**INSTRUCTIONS FOR THE TASK**
According to the post on idiocy in action movies, what does Frank find inside "the package" when he looks?

**EXCERPT**
--- START ---

Saturday, March 12, 2011

Idiocy in Action Movies

Excuse me, but I need to rant for a bit.

I saw "The Transporter" in the cinema on a recommendation. And it all started rather well. We were introduced to Frank. He's a somewhat amoral mercenary driver. Oh, and he has a quirk: there are some rules that he won't ever break. Cute.

So, of course, on his next assignment, he breaks one of the rules, and looks inside "the package". And it's a cute girl. Okay, I think I see where we're going with this, but carry on...

Okay, he delivers the package. Oh, and there's the sudden but inevitable betrayal. Shocking! So, of course, he's going to go back and get the girl. But of course, because there are so many more of them, and he no longer has a car, he'll need to use a cunning plan to go get her...

Ah, no. He's just gone and kicked in the door.

And that was the point where the film lost any connection to reality. Simply put, beyond that point it didn't matter what they did, it just could not ever make sense.

This is akin to the "nuclear fridge" incident in "Indiana Jones and the Kingdom of the Crystal Skull", John McClaine vs the Fighter in "Die Hard 4.0", or Pierce Brosnan's complete inability to sing. It doesn't matter what qualities the rest of the film has, it cannot get past that one thing.

--- END ---

**PROVIDED RECORDS**

--- START ---

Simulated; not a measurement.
{"formula": "Ho2Si4CN6", "space_group": "P2_1/c", "property": "elastic stiffness", "method": {"name": "r²SCAN, from the stresses under strains of about 1% with the atoms relaxed, at 0 K", "program": "our DFT code", "known_error": "In our tests of r²SCAN on semiconductors and insulators without moments, the bulk modulus was typically 6% from the measured one (167 crystals), and the shear modulus 4%, mostly too high (57)."}, "notes": ["The constants are the independent ones, in Voigt's notation, with x along a and y in the plane of a and b.", "The first three moduli are a polycrystal's, as Hill's means of Reuss's and Voigt's bounds, and they give the sound speeds and the Debye temperature. The hydrostatic bulk modulus is a single crystal's, in the limit of zero pressure. The minimum conductivity is Cahill's estimate of what vibrations alone would carry in the same solid fully disordered, at high temperature, and isn't the crystal's.", "An elastically stable crystal can still have unstable vibrations.", "With 4f held in the core, any softening from those electrons' order or their response to a strain is left out. In our tests on 19 such crystals of trivalent lanthanides, eight of them elements, the bulk modulus was typically 4% from the measured one.", "The remaining notes are on the crystal's structure and ground state.", "Ho is calculated as trivalent, with its 4f electrons held in the core, so their moment and levels are left out. Its PAW file is pslibrary's, regenerated with an added f projector that was set by agreement with VASP.", "The gap in r²SCAN is usually too narrow, but the 4f levels that are left out, above all Pr's and Tb's, can really lie inside a wide gap, and make the real one narrower still."], "values": {"bulk_modulus_GPa": 182, "shear_modulus_GPa": 110, "young_modulus_GPa": 275, "poisson_ratio": 0.25, "elastically_stable": true, "elastic_constants_GPa": {"C11": 383, "C12": 96.0, "C13": 127, "C22": 245, "C23": 114, "C33": 390, "C44": 110, "C55": 124, "C66": 101, "C15": -10.6, "C25": 24.5, "C35": 2.6, "C46": 1.4}, "density_g_per_cm3": 5.94, "hydrostatic_bulk_modulus_GPa": 177, "bulk_modulus_bounds_GPa": [177, 188], "shear_modulus_bounds_GPa": [108, 112], "universal_anisotropy_index": 0.26, "bulk_over_shear_modulus": 1.65, "young_moduli_along_x_y_z_GPa": [322, 196, 318], "linear_compressibilities_along_x_y_z_per_TPa": [1.44, 3.0, 1.22], "longitudinal_sound_speed_km_per_s": 7.44, "transverse_sound_speed_km_per_s": 4.3, "mean_sound_speed_km_per_s": 4.78, "debye_temperature_K": 629, "minimum_lattice_thermal_conductivity_W_per_m_K": 1.7}, "measured": ["Measured: bulk modulus 162 GPa (nitridocarbidosilicate, powder, high-pressure experiment)."], "structure": {"cell": {"a": 5.901, "b": 9.9, "c": 11.839, "beta": 119.6}, "sites": [["Ho", "4e", 0.1552, 0.0877, 0.4175], ["Ho", "4e", 0.1707, 0.0669, 0.9057], ["Si", "4e", 0.1786, 0.2269, 0.6589], ["Si", "4e", 0.2974, 0.7046, 0.8234], ["Si", "4e", 0.3354, 0.7124, 0.5792], ["Si", "4e", 0.4957, 0.521, 0.2502], ["C", "4e", 0.475, 0.7089, 0.247], ["N", "4e", 0.0056, 0.2099, 0.0014], ["N", "4e", 0.021, 0.2388, 0.2466], ["N", "4e", 0.2023, 0.0532, 0.6362], ["N", "4e", 0.2561, 0.5348, 0.7769], ["N", "4e", 0.4409, 0.5445, 0.6009], ["N", "4e", 0.4598, 0.7126, 0.9902]], "relaxed_in": "r²SCAN", "starting_structure": "a calculated one from the Materials Project"}, "ground_state": {"method": "r²SCAN", "program": "our DFT code", "energy_above_hull_meV_per_atom": 0, "magnetic_order_without_4f_moments": "none"}, "run_times": {"this_property": ["Our DFT code, r²SCAN relaxation in a fixed cell for the elastic constants, 9 runs (52 atoms, 45 k-points): from 25 s (2 steps) to 55 s (5 steps) on 16 vCPUs (AMD EPYC), summing to 6.1 min."]}}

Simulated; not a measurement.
{"formula": "LiNb(PO4)2", "space_group": "C2/m", "property": "effective masses", "method": {"name": "r²SCAN without spin–orbit coupling or phonons, as the bare bands' conductivity masses, averaged over each edge's carriers at 300 K", "program": "The DFT code and BoltzTraP2 26.3.1", "known_error": "We have no test on bands as narrow as its holes', whose masses depend strongly on the functional, and whose real carriers often hop as small polarons, while in our tests the electrons' masses of 12 semiconductors were 8% off HSE06's."}, "notes": ["A carrier's mass is the harmonic mean over directions.", "The distance to the next band is the least at one k-point, among the states within 0.1 eV of the edge.", "Values are capped at 50 mₑ. A heavier mass is only rough, and the interpolation's noise can make it far too light.", "Coordinates of k are in the reciprocal axes of the conventional cell.", "The remaining notes are on the crystal's structure and ground state.", "In a wide-gap oxide of Ti, V, Nb, Ta, Mo or W, the gap in r²SCAN is typically 0 to 15% below the measured edge of absorption, by our tests."], "structure": {"cell": {"a": 8.688, "b": 5.276, "c": 9.185, "beta": 107.2}, "sites": [["Li", "2a", 0, 0, 0], ["Nb", "2c", 0, 0, 0.5], ["P", "4i", 0.2879, 0, 0.3099], ["O", "4i", 0.1864, 0, 0.4242], ["O", "4i", 0.1862, 0, 0.1492], ["O", "8j", 0.1008, 0.2647, 0.6501]], "relaxed_in": "r²SCAN", "starting_structure": "a calculated one from the Alexandria database"}, "values": {"electron_mass_mₑ": 1.8, "electron_masses_by_direction_mₑ": {"along b": 0.74, "along a": 2.9, "normal to the ab plane": "over 50"}, "electron_density_of_states_mass_mₑ": 3.0, "effective_density_of_conduction_states_at_300_K_per_cm3": 1.3e+20, "conduction_bottom_at": "Γ", "distance_to_the_next_conduction_band_eV": 0.12, "hole_mass_mₑ": 4.2, "hole_masses_by_direction_mₑ": {"along b": 1.8, "at 2° from [101]": 7.8, "at 2° from [10−1]": 38}, "hole_density_of_states_mass_mₑ": 5.8, "effective_density_of_valence_states_at_300_K_per_cm3": 3.5e+20, "valence_top_at": "zone-boundary point k = (1, 0, 0)", "distance_to_the_next_valence_band_eV": 0.21}, "ground_state": {"method": "r²SCAN", "program": "dft", "energy_above_hull_meV_per_atom": 46, "magnetic_order": "none"}, "notes_on_the_results": {"notes": ["Electrons, whose edge lies at Γ: 0.74 mₑ along b, 2.85 along a and 110 normal to the ab plane, with a harmonic mean of 1.75. Their density-of-states mass, with all bands and valleys, is 3.02 mₑ. At the edge's own wavevector, the next band lies 0.18 eV higher. Among the states within 0.1 eV of the edge, that vertical distance falls to about 0.12 eV."]}, "run_times": {"this_property": ["r²SCAN single point with band energies, 5 runs (12 atoms, 63 k-points): from 10 s (bands at 78 k-points) to 22 s (bands at 320 k-points) on 16 vCPUs (Intel Xeon), summing to 75 s.", "BoltzTraP2, band interpolation and Boltzmann transport (12 atoms, 7 bands, 584 irreducible k-points): 5 s on 4 vCPUs (AMD EPYC).", "Together these used 20 vCPU-minutes."]}}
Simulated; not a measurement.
{"formula": "NbSnSb", "space_group": "Fddd", "property": "electric field gradients and quadrupole couplings", "method": {"name": "r²SCAN", "program": "dft", "known_error": "In our tests on 74 crystals, 83 quadrupole couplings of various elements lay typically 10% from the measured ones, and within 25% four times in five, though small ones can be far off."}, "notes": ["The gradients are for atoms at rest. Vzz is the tensor's principal value of largest size. A coupling is the size of eQVzz/h, for the isotope's tabulated quadrupole moment Q (Stone, IAEA, INDC(NDS)-0833, 2021).", "Spin–orbit coupling is left out, which can move the gradients at and beside Sn and Sb. In our tests it moved some heavy elements' by next to nothing, and Bi's in Bi₂Se₃ by over half.", "The remaining notes are on the crystal's structure and ground state.", "r²SCAN puts grey tin, the reference for Sn, about 0.1 eV per atom too far below white tin, the metal (against the real difference in Mehl et al., arXiv:2010.07168). So a metal's formation energy can be about 0.1 eV too high for each Sn atom, as our fit to measured intermetallics also finds, with a wide scatter. That changes its energy above the hull only where elemental Sn is a competing phase."], "caution": "Some of these results are doubtful; see the notes after them.", "structure": {"origin_choice": 2, "cell": {"a": 5.531, "b": 9.882, "c": 19.506}, "sites": [["Nb", "16g", 0.125, 0.125, 0.2513], ["Sn", "16f", 0.125, 0.2937, 0.125], ["Sb", "16g", 0.125, 0.125, 0.5503]], "relaxed_in": "r²SCAN", "starting_structure": "a calculated one from the Alexandria database"}, "values": {"sites": {"Nb": {"Vzz_1e21_V_per_m2": -7.61, "asymmetry": 0.65, "isotope": "93Nb", "quadrupole_coupling_size_MHz": 58.9, "highest_NQR_line_MHz": 9.47}, "Sn": {"Vzz_1e21_V_per_m2": -24.3, "asymmetry": 0.36}, "Sb": {"Vzz_1e21_V_per_m2": -15.2, "asymmetry": 0.71, "Vzz_axis": "at 90° to its shortest bond (to Sb)", "isotope": "121Sb", "quadrupole_coupling_size_MHz": 200, "highest_NQR_line_MHz": 55.4}}}, "ground_state": {"method": "r²SCAN", "program": "dft", "energy_above_hull_meV_per_atom": 20, "magnetic_order": "none"}, "notes_on_the_results": {"notes": ["By Löwdin's projections, Sb's p orbital along the axis of Vzz holds 1.17 electrons, and the two across it 1.06 each on average. These counts move charge from anions to cations, so they compare only between sites with like neighbours, and to about 0.03 electron. In our tests an imbalance of under 0.2 electron followed the gradient poorly.", "At Nb and Sn, a coarser mesh of k-points may change the gradient by up to a quarter, or by 0.04 × 10²¹ V/m² where it is small.", "The remaining notes are on the crystal's structure and ground state.", "Learned potentials relaxed some other structures of this formula and put them higher, and DFT didn't calculate them, so one may still be lower."]}, "run_times": {"this_property": ["r²SCAN single point with electric field gradients (12 atoms, 768 k-points): 19 s on 16 vCPUs (AMD EPYC).", "r²SCAN single point with electric field gradients (12 atoms, 324 k-points): 26 s on 4 vCPUs (AMD EPYC).", "r²SCAN single point (12 atoms, 324 k-points): 39 s on 4 vCPUs (AMD EPYC).", "Together these used 9.4 vCPU-minutes."]}}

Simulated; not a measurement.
{"formula": "CdF2", "space_group": "Fm-3m", "property": "the elastic constants, and the bulk, shear and Young's moduli", "method": {"name": "small strains, starting from the crystal as relaxed in AM05", "program": "VASP 6.6.1", "run_in": "AM05", "as_run": ["VASP strained the relaxed crystal, in AM05."], "in_general": "The cell is strained slightly along each independent direction, its atoms are relaxed, and the elastic constants are read from the stresses, in the ground state's own method and magnetic order. The moduli are Hill's means for a dense polycrystal at 0 K. They say how a perfect crystal gives at first, and nothing of when it yields or breaks. Our DFT code, VASP or ABINIT gives the forces and stresses, and our own scripts fit the constants to them. Outside our DFT code they also relax the atoms, and they correct VASP's stress for its cutoff."}, "notes": ["VASP strained the relaxed crystal, in AM05."], "values": {"bulk_modulus_in_GPa": 102, "shear_modulus_in_GPa": 29, "Young's_modulus_in_GPa": 80}, "structure": {"cell": {"a": 5.405}, "sites": [["Cd", "4a", 0, 0, 0], ["F", "8c", 0.25, 0.25, 0.25]], "relaxed_in": "AM05", "starting_structure": "a measured one from the Crystallography Open Database"}, "notes_on_the_results": {"notes": ["Elastic constants in GPa (atoms relaxed under strains of about 1%): C₁₁ = 176, C₁₂ = 64.5, C₄₄ = 18.3.", "A polycrystal, by Hill's mean: bulk modulus 102 GPa, shear modulus 29.2 GPa, Young's modulus 79.9 GPa, Poisson's ratio 0.37."]}, "run_times": {"this_calculation": ["The learned potential PET-OMat, finite-difference Hessian to precondition DFT's relaxation, 2 runs (3 atoms): 11 s each on 4 vCPUs (AMD EPYC).", "VASP, AM05 relaxation in a fixed cell for the elastic constants, 2 runs (3 atoms, 432 k-points, 2 steps): 22 to 28 s each on 16 vCPUs (AMD EPYC).", "Together these used 15 vCPU-minutes."]}}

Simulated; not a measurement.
{"formula": "Co2Si3P", "space_group": "P-4m2", "property": "electric field gradients and quadrupole couplings", "method": {"name": "r²SCAN", "program": "dft", "known_error": "In our tests on 74 crystals, 83 quadrupole couplings of various elements lay typically 10% from the measured ones, and within 25% four times in five, though small ones can be far off."}, "notes": ["The gradients are for atoms at rest. Vzz is the tensor's principal value of largest size. A coupling is the size of eQVzz/h, for the isotope's tabulated quadrupole moment Q (Stone, IAEA, INDC(NDS)-0833, 2021). A site's number counts its element's sites in the structure's order.", "The remaining notes are on the crystal's structure and ground state.", "r²SCAN puts the magnetic metals Cr, Fe and Co too low in energy beside many of their compounds, so one that has been made can seem unstable, most of all where that element is among its competing phases."], "caution": "Some of these results are doubtful; see the notes after them.", "values": {"sites": {"Co": {"Vzz_1e21_V_per_m2": 2.32, "asymmetry": 0.94, "Vzz_axis": "at right angles to c", "isotope": "59Co", "quadrupole_coupling_size_MHz": 23.6, "highest_NQR_line_MHz": 4.57}, "Si1": {"Vzz_1e21_V_per_m2": 1.59, "asymmetry": 0.0}, "Si2": {"Vzz_1e21_V_per_m2": -0.17, "asymmetry": 0.0}, "Si3": {"Vzz_1e21_V_per_m2": -1.67, "asymmetry": 0.0}, "P": {"Vzz_1e21_V_per_m2": 0.04, "asymmetry": 0.0}}}, "structure": {"cell": {"a": 3.746, "c": 5.294}, "sites": [["Co", "2g", 0, 0.5, 0.258], ["Si", "1a", 0, 0, 0], ["Si", "1b", 0.5, 0.5, 0], ["Si", "1c", 0.5, 0.5, 0.5], ["P", "1d", 0, 0, 0.5]], "relaxed_in": "r²SCAN", "starting_structure": "a calculated one from the Open Quantum Materials Database"}, "ground_state": {"method": "r²SCAN", "program": "dft", "energy_above_hull_meV_per_atom": 64, "magnetic_order": "none"}, "notes_on_the_results": {"notes": ["By Löwdin's projections, Co's d orbitals hold 8.11 electrons, and dxy + dx²−y² − (dxz + dyz)/2 − dz² is +0.07, with z along the axis of Vzz. These counts move charge from anions to cations, so they compare only between sites with like neighbours, and to about 0.03 electron. A positive imbalance makes Vzz more positive, but uneven p orbitals, which aren't counted, often outweigh it.", "At Si1, Si2, Si3 and P, a coarser mesh of k-points may change the gradient by up to a quarter, or by 0.04 × 10²¹ V/m² where it is small.", "Where the asymmetry is near 1, Vzz's sign and axis say little."]}, "run_times": {"this_property": ["r²SCAN single point with electric field gradients (6 atoms, 5,324 k-points): 24 s on 16 vCPUs (Intel Xeon).", "r²SCAN single point with electric field gradients (6 atoms, 2,592 k-points): 38 s on 4 vCPUs (Intel Xeon).", "r²SCAN single point (6 atoms, 1,210 k-points): 27 s on 4 vCPUs (Intel Xeon).", "Together these used 11 vCPU-minutes."]}}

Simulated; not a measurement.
{"formula": "As", "space_group": "R-3m", "property": "vacancy", "of": {"defect": "As vacancy", "charge": 0}, "method": {"name": "r²SCAN+rVV10 supercell, relaxed in a fixed cell", "program": "dft", "known_error": "In 25 pure metals the vacancy's energy was 0.3 eV from the measured one on average and up to 1.1 eV off; no alloy or metallic compound was checked, and of magnetic compounds only two oxides, whose O vacancies were 0.3 and 0.9 eV too high."}, "notes": ["It is in a supercell of 50 atoms that repeats every 10.7 Å.", "Its cell was run without spin, so no moment was looked for."], "caution": "Some of these results are doubtful; see the notes after them.", "values": {"formation_energy_with_its_atom_put_in_its_element_eV": 1.32, "the_same_with_no_atom_moved_eV": 1.58, "element_as": "grey As (space group R-3m)", "change_of_net_moment_muB": null}, "structure": {"cell": {"a": 3.76, "c": 10.75}, "sites": [["As", "6c", 0, 0, 0.2259]], "relaxed_in": "r²SCAN+rVV10", "starting_structure": "a measured one from the Crystallography Open Database"}, "ground_state": {"method": "r²SCAN+rVV10", "program": "dft", "energy_above_hull_meV_per_atom": 0, "magnetic_order": "none"}, "notes_on_the_results": {"notes": ["The energy with no atom moved is rough, since it adds the gain by relaxing as found on the relaxation's coarser k-points.", "Relaxing moves the nearest atoms: 3 As by 0.08 Å inwards.", "The final run's finer k-points lowered the vacancy's energy by 0.13 eV, which is included. A learned potential (PET-OMat) gave DFT its first guess, and found no other low minimum by pushing the atoms around this vacancy."]}, "run_times": {"this_property": ["The learned potential PET-OMat, relaxations of a supercell with a vacancy (49 atoms, 1 defect position): 24 s on 16 vCPUs (Intel Xeon).", "r²SCAN+rVV10 relaxation in a fixed cell, 2 runs (3×3×3 k-mesh): 62 s (49 atoms, 6 steps) and 89 s (50 atoms, 5 steps) on 16 vCPUs (AMD EPYC).", "r²SCAN+rVV10 single point, 2 runs (2 atoms): 5 s (675 k-points) and 9 s (15×15×15 k-mesh) on 4 vCPUs (AMD EPYC).", "r²SCAN+rVV10 single point, 2 runs (49 atoms): 29 s (3×3×3 k-mesh) and 78 s (135 k-points) on 16 vCPUs (AMD EPYC).", "Together these used 76 vCPU-minutes.", "Its runs, timed or not, include those on the perfect crystal, but not any shared ones behind its element's energy."]}}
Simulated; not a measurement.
{"formula": "K3Sc2InO6", "space_group": "C2/m", "property": "electric field gradients and quadrupole couplings", "method": {"name": "r²SCAN", "program": "dft", "known_error": "In our tests on 74 crystals, 83 quadrupole couplings of various elements lay typically 10% from the measured ones, and within 25% four times in five, though small ones can be far off."}, "notes": ["The gradients are for atoms at rest. Vzz is the tensor's principal value of largest size. A coupling is the size of eQVzz/h, for the isotope's tabulated quadrupole moment Q (Stone, IAEA, INDC(NDS)-0833, 2021). A site's number counts its element's sites in the structure's order.", "Spin–orbit coupling is left out, which can move the gradients at and beside In. In our tests it moved some heavy elements' by next to nothing, and Bi's in Bi₂Se₃ by over half.", "The remaining notes are on the crystal's structure and ground state.", "The gap in r²SCAN is typically 20 to 30% too narrow, by our tests."], "values": {"sites": {"K1": {"Vzz_1e21_V_per_m2": -5.91, "asymmetry": 0.05, "isotope": "39K", "quadrupole_coupling_size_MHz": 8.62, "highest_NQR_line_MHz": 4.31}, "K2": {"Vzz_1e21_V_per_m2": -5.89, "asymmetry": 0.02, "isotope": "39K", "quadrupole_coupling_size_MHz": 8.58, "highest_NQR_line_MHz": 4.29}, "Sc": {"Vzz_1e21_V_per_m2": 2.71, "asymmetry": 0.01, "isotope": "45Sc", "quadrupole_coupling_size_MHz": 14.4, "highest_NQR_line_MHz": 3.09}, "In": {"Vzz_1e21_V_per_m2": 6.16, "asymmetry": 0.02, "Vzz_axis": "at 60° to its shortest bond (to O)", "isotope": "115In", "quadrupole_coupling_size_MHz": 115, "highest_NQR_line_MHz": 19.2}, "O1": {"Vzz_1e21_V_per_m2": 3.46, "asymmetry": 0.14, "isotope": "17O", "quadrupole_coupling_size_MHz": 2.14, "highest_NQR_line_MHz": 0.64}, "O2": {"Vzz_1e21_V_per_m2": 3.44, "asymmetry": 0.13, "isotope": "17O", "quadrupole_coupling_size_MHz": 2.13, "highest_NQR_line_MHz": 0.637}}}, "structure": {"cell": {"a": 5.619, "b": 9.731, "c": 6.4, "beta": 107.01}, "sites": [["K", "2a", 0, 0, 0], ["K", "4g", 0, 0.3346, 0], ["Sc", "4h", 0, 0.1668, 0.5], ["In", "2d", 0, 0.5, 0.5], ["O", "4i", 0.2181, 0, 0.6811], ["O", "8j", 0.2316, 0.3288, 0.6815]], "relaxed_in": "r²SCAN", "starting_structure": "a calculated one from the Alexandria database"}, "ground_state": {"method": "r²SCAN", "program": "dft", "energy_above_hull_meV_per_atom": 20, "magnetic_order": "none"}, "notes_on_the_results": {"notes": ["By Löwdin's projections, In's p orbital along the axis of Vzz holds 0.44 electrons, and the two across it 0.44 each on average. These counts move charge from anions to cations, so they compare only between sites with like neighbours, and to about 0.03 electron. In our tests an imbalance of under 0.2 electron followed the gradient poorly."]}, "run_times": {"this_property": ["r²SCAN single point with electric field gradients (12 atoms, 240 k-points): 26 s on 4 vCPUs (Intel Xeon).", "r²SCAN single point (12 atoms, 240 k-points): 37 s on 4 vCPUs (Intel Xeon).", "Together these used 4.2 vCPU-minutes."]}}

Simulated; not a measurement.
{"formula": "ScAgSn", "space_group": "P6_3mc", "property": "Bader charges", "method": {"name": "r²SCAN, with Bader's analysis of the density", "program": "our DFT code", "known_error": "In our tests on over 100 crystals, our DFT code's and VASP's mean charges of an element differed by 0.01 e in the median, and by about 0.3 e at most, in perchlorates, where our DFT code's match a calculation with all the electrons."}, "notes": ["A Bader charge is not an oxidation state: in a salt it's usually smaller, and in an alloy it also counts how the atoms share the space.", "Our own script averages the atoms' charges, and gives any maximum of the density on a bond between two like atoms of a non-metal or metalloid to those atoms.", "Electrons between the atoms, as in an electride, count as an atom's unless the density has a maximum there.", "The values leave out spin–orbit coupling."], "structure": {"cell": {"a": 4.585, "c": 7.086}, "sites": [["Sc", "2a", 0, 0, 0], ["Ag", "2b", "1/3", "2/3", 0.1778], ["Sn", "2b", "1/3", "2/3", 0.7787]], "relaxed_in": "r²SCAN", "starting_structure": "a calculated one from the Open Quantum Materials Database"}, "values": {"mean_charges_e": {"Sc": 1.54, "Ag": -0.84, "Sn": -0.69}, "mean_basin_volumes_Å3": {"Sc": 12.8, "Ag": 23.4, "Sn": 28.3}}, "ground_state": {"method": "r²SCAN", "program": "our DFT code", "energy_above_hull_meV_per_atom": 0, "magnetic_order": "none"}, "run_times": {"this_property": ["Our DFT code, r²SCAN single point with Bader charges (6 atoms, 847 k-points): 17 s on 4 vCPUs (AMD EPYC)."]}}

--- END ---

**EXERCISE RESULT**
A cute girl.